Frederick-Death as a Taboo


American's fear death. To America it is seen as the ultimate defeat, and in a culture that values success as one of the most important achievements, it is the ultimate fear.
I think there could be many reasons individuals would choose to ignore the inevitable reality of death, but as a culture, I believe American’s chose to ignore it because of it’s finite end. Death means that everything you have built in your life, all of your success is null. When a culture, such as America’s, views success as wealth and career progress, that culture cannot also value and accept death, because death ruins success. This would make the culture a very negative one. America, being a relatively optimist culture, refuses to believe that all of the work they do in their life ceases to matter once they are dead. Beyond that, American’s have a somewhat narcissistic belief that it is not possible for they themselves to not exist or matter after death.
Another reason American culture could deny the idea true death, or absolute death, would be the religious/Christian basis on which we were founded. The Christian belief in an afterlife mutes the effect of death by saying that we don’t really die. Only our physical body does not our soul, as seen in Beetlejuice.

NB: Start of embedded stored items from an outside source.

{"compound": "SnCuS₃", "space_group": "R-3", "system": "-2.25% uniaxial strain along [0001]", "method": "r2SCAN+D3(BJ)", "volume [Å³/atom]": 20.4}
{"compound": "Zn₄STe₃", "space_group": "Amm2", "method": "HSE06", "volume [Å³/atom]": 26.6}
{"compound": "GaPtGe", "space_group": "F-43m", "method": "PBEsol", "volume [Å³/atom]": 17.6}
{"compound": "Mg₂SSe", "space_group": "P-4m2", "system": "-2.4% uniaxial strain along [001]", "method": "LDA", "volume [Å³/atom]": 23.5}
{"compound": "AlZnPdRh", "space_group": "P4mm", "system": "at 3 GPa", "method": "HSE06", "volume [Å³/atom]": 13.4}
{"compound": "InSc₂N₃", "space_group": "I4/mmm", "system": "+0.75% biaxial strain in the (001) plane", "method": "PBEsol", "volume [Å³/atom]": 11.7}
{"compound": "D03 AlCu₃", "method": "r2SCAN", "volume [Å³/atom]": 12.1}
{"compound": "SrCa2O3", "space_group": "P-3m1", "system": "at 12 GPa", "method": "rigid-ion Morse (force field)", "volume [Å³/atom]": 13.4}
{"compound": "AgPt₂B", "space_group": "Cmmm", "method": "HSE12s", "volume [Å³/atom]": 14.6}
{"compound": "Co₄Fe₃Ge", "space_group": "P4/mmm", "system": "at 8 GPa", "method": "HSE06", "volume [Å³/atom]": 11.3}
{"compound": "SiSn", "space_group": "R-3m", "method": "PET-MAD-S 1.6 (machine-learned potential)", "volume [Å³/atom]": 27.0}
{"compound": "Sn3Si7", "space_group": "I-4m2", "method": "HSE06", "volume [Å³/atom]": 23.9}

In the scene directly after they die, the Maitlands walk back into their house as if nothing horrible had even happened. They were dripping from the creek, but other than that, unharmed. This scene shows denial of death in that nothing in their life was immediately changed. Their home was still theirs (for the moment), and they still cleaned and maintained it. The slept in their same bed, and at first hadn’t even realized they were dead! This scene directly denies that death changes your life. It treats death more like a different stage of your life. It could be comparable to going from a youth to an adult. Different stage, different problems, but still life.

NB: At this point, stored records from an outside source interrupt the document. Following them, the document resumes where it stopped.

Simulation summary

We ran DFT-r2SCAN on Sb2O3 (Iba2) and found that its electron density-of-states effective mass is 0.57 m0, its smallest principal value of the conduction-band effective mass tensor is 0.50 m0, its maximum directional electron effective mass is 0.67 m0, its interband spacing to the next-higher band at the electron band edge is 1.13 eV, its density of states effective mass of holes mdh is 1.11 m0 and its hole effective mass in the lightest direction is 0.98 m0.
We ran DFT-r2SCAN on FeGeSe2 (Pc) and found that its electron density-of-states effective mass is 6.03 m0, its smallest principal value of the conduction-band effective mass tensor is 1.09 m0, its interband spacing to the next-higher band at the electron band edge is 0.37 eV, its density of states effective mass of holes mdh is 0.84 m0, its hole effective mass in the lightest direction is 0.13 m0 and its hole effective mass in the heaviest direction is 22.45 m0.
We ran r²SCAN+rVV10 on Rb2MnCl4 (I4/mmm) and found that its electron density-of-states effective mass is 9.23 m0, its smallest principal value of the conduction-band effective mass tensor is 5.42 m0, its interband spacing to the next-higher band at the electron band edge is 0.14 eV, its density of states effective mass of holes mdh is 4.79 m0, its hole effective mass in the lightest direction is 5.55 m0 and its hole effective mass in the heaviest direction is 5.95 m0.
We ran r²SCAN+rVV10 on Bi4I3Br (Cmc2_1) and found that its electron density-of-states effective mass is 0.59 m0, its smallest principal value of the conduction-band effective mass tensor is 0.14 m0, its maximum directional electron effective mass is 2.90 m0, its interband spacing to the next-higher band at the electron band edge is 0.01 eV, its density of states effective mass of holes mdh is 1.44 m0 and its hole effective mass in the lightest direction is 0.57 m0.
We ran DFT-r2SCAN on K3TlF4 (I4/mmm) and found that its electron density-of-states effective mass is 3.01 m0, its smallest principal value of the conduction-band effective mass tensor is 0.70 m0, its maximum directional electron effective mass is 2.72 m0, its interband spacing to the next-higher band at the electron band edge is 0.72 eV, its density of states effective mass of holes mdh is 1.94 m0 and its hole effective mass in the lightest direction is 0.54 m0.
When Ca3N2 (R-3c) is calculated with DFT-r2SCAN, the electron density-of-states effective mass is 0.31 m0, the smallest principal value of the conduction-band effective mass tensor is 0.22 m0, the maximum directional electron effective mass is 0.38 m0, the interband spacing to the next-higher band at the electron band edge is 2.11 eV, the density of states effective mass of holes mdh is 8.22 m0 and the hole effective mass in the lightest direction is 2.12 m0.
When LiSr2CuAs2 (Pmmn) is calculated with r²SCAN+rVV10, the electron density-of-states effective mass is 0.70 m0, the smallest principal value of the conduction-band effective mass tensor is 0.17 m0, the maximum directional electron effective mass is 1.945 m0, the interband spacing to the next-higher band at the electron band edge is 0.27 eV, the density of states effective mass of holes mdh is 0.359 m0 and the hole effective mass in the lightest direction is 0.151 m0.
We ran r²SCAN+D4 on zincblende CuI and found that its electron density-of-states effective mass is 0.19 m0, its minimum CB to CB+1 separation ΔE_min around the CBM is 3.34 eV, its smallest principal value of the conduction-band effective mass tensor is 0.19 m0, its maximum directional electron effective mass is 0.19 m0, its interband spacing to the next-higher band at the electron band edge is 3.51 eV and its density of states effective mass of holes mdh is 2.20 m0. In the lab, it shows an electron mass of 0.33 m_e (weighted average over directions).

At the very end of the movie, the last scene in which Lydia come home from school and the Maitlands greet her further denies the significance of death. They greet her as if she were their daughter, the daughter they never could have. Earlier in the film, it mentioned how the Maitlands wanted children, but were having trouble. It’s ironic that after they die is when that goal is symbolically achieved through Lydia. This scene represents how death does not stop them from achieving goals which they had while they were alive.

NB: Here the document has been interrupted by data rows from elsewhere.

First-principles data

[WC] Fe14CoNi (I4/mmm): magnetization M = 2.15 μB per atom
[DFT (PBEsol)] BaCrS2 (P4/nmm), (100) surface, 6.8 Å film: magnetization M = 1.00 μB per atom
[r2SCAN meta-GGA] RuCoPbO6 (11-20) (P312), film 10.1 angstroms in thickness (remark: doubtful): magnetization M = 0.11 μB per atom
[r2SCAN meta-GGA] V2Fe3Al (P4/mmm): magnetization M = 0.17 μB per atom
[optPBE-vdW] ordered RbMo0.5W0.5Cl6 (R-3m): magnetization M = 0.12 μB per atom
[r2SCAN meta-GGA] MnZn11Ga (Cm): magnetization M = 0.21 μB per atom
[DFT (PBEsol)] Fe3Pt2Ni (P4/mmm): magnetization M = 1.61 μB per atom
[DFT (PBEsol)] Ti4IrCo (P4/mmm): magnetization M = 0.02 μB per atom
[DFT (PBEsol)] Fe5Al2 (0001) (R-3m), film 11.6 angstroms in thickness: magnetization M = 1.56 μB per atom
[r2SCAN meta-GGA] Ag2Cu2TeO6 (C2/m) (remark: not the ground state): magnetization M = 0.18 μB per atom
[DFT (PBEsol)] CoPt5 (101) (P4/mmm), film 10.6 angstroms in thickness: magnetization M = 0.51 μB per atom
[r2SCAN+rVV10] YMn2Ga4 (I4/mmm): magnetization M = 0.87 μB per atom
[DFT (PBEsol)] YFe4Sn6 (001) (I-42m), film 9.4 angstroms in thickness: magnetization M = 0.56 μB per atom
[WC] CaCoMnGe2 (I-4m2): magnetization M = 0.48 μB per atom
[r2SCAN meta-GGA] FeRh2Al3 (101) (P4/mmm), film 8.3 angstroms in thickness: magnetization M = 0.20 μB per atom
[r2SCAN meta-GGA] Hf4CrN4 (I4/m): magnetization M = 0.17 μB per atom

First-principles data

Calculations on a (11-20) film of GeTe (about 8 Å thick, with Cd for the outermost Ge) with r2SCAN+rVV10 yield a CBM depth below vacuum of 4.33 eV.
Calculations on fluorite-type SrCl2 (space group Fm-3m) with HSE06 yield a theoretical width of the largest electronic gap close to E_F of 6.770 eV and a theoretical energy separation between the highest filled and lowest empty states of 6.770 eV. Experimentally, it has a band gap of 7.5 eV.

One last reason as to why death is so anathema in American culture could perhaps be that America, with a young, still developing culture, has not made up its mind entirely about death. They whole issue surrounding death is perplexing, and we will never understand what it really means. Perhaps the best way for American’s to handle that uncertainty is to deny its finiteness and treat it as taboo. Rather than deciding what death is, and developing ways in our culture to deal with death, we deny it as an end, and instead of living to die, we live to live. 

1 comment:

  1. I agree with most of the things your stated on your entry. For example, when you say that death means everything you dedicated so much time to and all the effort you made to achieve your goals is totally worthless, because at the end we all end up the same way, dead. I find it so interesting how you got the whole religion thing involved, I hadn't thought about it but that probably is one of the reasons why americans see dead as "afterlife" not just dead, and, in my opinion, is why people think what they do will someday pay off after they die.